It doesn't take much to future-proof, but I suppose it depends on how one uses LR.
First, the images themselves are never stored in LR's catalog, but rather referenced by filename. So even if LR and its database disappeared tonight, I wouldn't actually lose any of my image files.
Second, I've configured LR to sync its metadata to the original image files. In my case those are TIFF files (the result of processing Imacon FFF "raw" scan files). In looking at the original files for images I just happened to upload to Flickr tonight, I can see that the TIFF files have the keywords, ratings, location, and other metadata that I added in LR. So while that's saved in LR's database for efficiency, it's also replicated in the individual image files as fairly standard TIFF tags.
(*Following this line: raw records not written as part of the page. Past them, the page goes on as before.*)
wurtzite ZnS, (11-20) facet, film thickness 5.8 Å | DFT (LDA) | electron affinity χ 3.93 eV [measured: ZnS (cubic, F-43m): electron affinity = 3.9 eV (298 K)]
w-BN in P6_3mc, (11-20) facet, film thickness 6.4 Å | DFT-PBE (remark: doubtful: it includes the strain energy of another functional's geometry) | specific surface energy 2.24 J m⁻²
Sc4O3SeS2 in C2 | SevenNet-l3i5 (machine-learned potential) | G_VRH 32.83 GPa | polycrystalline Young's modulus (Hill) 88.63 GPa | ω_max(Γ) of the simulation cell 425.0 cm-1 | excess enthalpy over a mechanical mixture of R32 Sc4O3S3 and R32 Sc4O3Se3 1.782 meV/atom | Poisson's ratio (Hill) 0.350 | speed of sound (longitudinal, polycrystalline) 6.178 km/s
zirconium copper silicide (Zr3Cu4Si2) in P31m, In on the Si site (In_{Si}), 1 out of 6 | DFT-PBEsol | mean density of states in a window of roughly ±0.4 eV centred on E_F 0.434 states/eV per atom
We ran rev-vdW-DF2//r2SCAN+rVV10 on the reaction HfCp2Cl2 → C10H9Cl2Hf* + H* (by C-H scission; HfCp2Cl2 = dichlorobis(cyclopentadienyl)hafnium) at a full inhibitor layer of bis(dimethylamino)dimethylsilane (bound by SiMe2(NMe2)2 → SiC6H17N2* + ½ H2; 1.9 per nm²) on pristine Ru(0001) (supercell area of 1.57 nm²) (remark: not checked against measurements; an unconfirmed saddle; the inhibitors move aside, over an unknown barrier) and found that its ΔE‡ relative to the separated reactants is 1.10 eV, its surface reaction barrier starting from the adsorbed state is 1.67 eV and its shift of the transition-state energy by the inhibitor, inhibited less uninhibited surface, each at its best site is 2.71 eV.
Simulation summary

SiH2OC(CH3)(CHC(CH3)(O))(a) → SiHOC(CH3)(CHC(CH3)(O))(a) + H(a) on ruthenium(0001) / harmonic transition-state theory on RPBE//rev-vdW-DF2 / log10 of the forward rate constant in s⁻¹ (200 °C): 13.0 / log10 of the forward rate constant in s⁻¹ (300 °C): 13.1 / log10 of the forward rate constant in s⁻¹ (400 °C): 13.1 / log10 of the backward rate constant in s⁻¹ (300 °C, per site at unit coverages): 11.9
*MoO(OH)Br2 + *H → *MoOBr2 + *H2O on Mo(110) / harmonic transition-state theory on optB88-vdW//rev-vdW-DF2 (remark: the same calculation in rev-vdW-DF2 missed its lab check on barriers; only an estimate, as no saddle converged; further bonds break past the saddle) / log10 of the forward rate constant in s⁻¹ (200 °C, per site at unit coverages): -2.0 / log10 of the forward rate constant in s⁻¹ (300 °C, per site at unit coverages): 0.7 / log10 of the forward rate constant in s⁻¹ (400 °C, per site at unit coverages): 2.5 / log10 of the backward rate constant in s⁻¹ (300 °C, per site at unit coverages): 12.2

Simulation summary

Crystal  Case  Theory  Remark  Initial-state oxygen 1s core-electron binding energy minus its mean value in the film without defects [eV]  Initial-state contribution to the O 1s binding energy shift, referenced to the same atom with no defect present [eV]
non-crystalline InGaZnO₄ formed by cooling at 270 kelvin per picosecond  O atom (bonded to 1 In and 2 Ga; 2.78 Å from the defect) at an O vacancy (charge +2; the missing O was bonded to 1 In, 1 Ga and 1 Zn; nearest metals Ga at 1.7 Å, Zn at 2.4 Å, In at 2.9 Å, Zn at 3.1 Å and In at 3.6 Å)  r2SCAN meta-GGA  not checked against measurements; a learned potential made the glass; the structure isn't a minimum in HSE06; without the cell's charged background, about 0.2 eV higher per unit of positive charge; with the core hole its sign may differ  0.90  -0.02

The main thing I'd lose is the adjustments and manipulations that I applied using LR tools. Actually, I wouldn't lose them entirely: at least some of that information seems to be saved in the TIFF files, too: running 'exiftool' on one of those files gives me many tags that look related to the (minor) adjustments I performed. I'm not sure whether complex operations, like masking or healing/cloning, are stored as metadata. But I don't really do major manipulations on my images anyway. Others may work differently.
I suppose the biggest loss would be the project-specific information: the collections, the images within those collections, their order, etc.
Finally, in response to polyglot's reference to "proprietary" formats, the LR database *is* an SQL file -- SQlite, to be specific, which is an open-source database. I wouldn't want to be the one to reverse engineer that file and its schema (structure), but it's theoretically possible.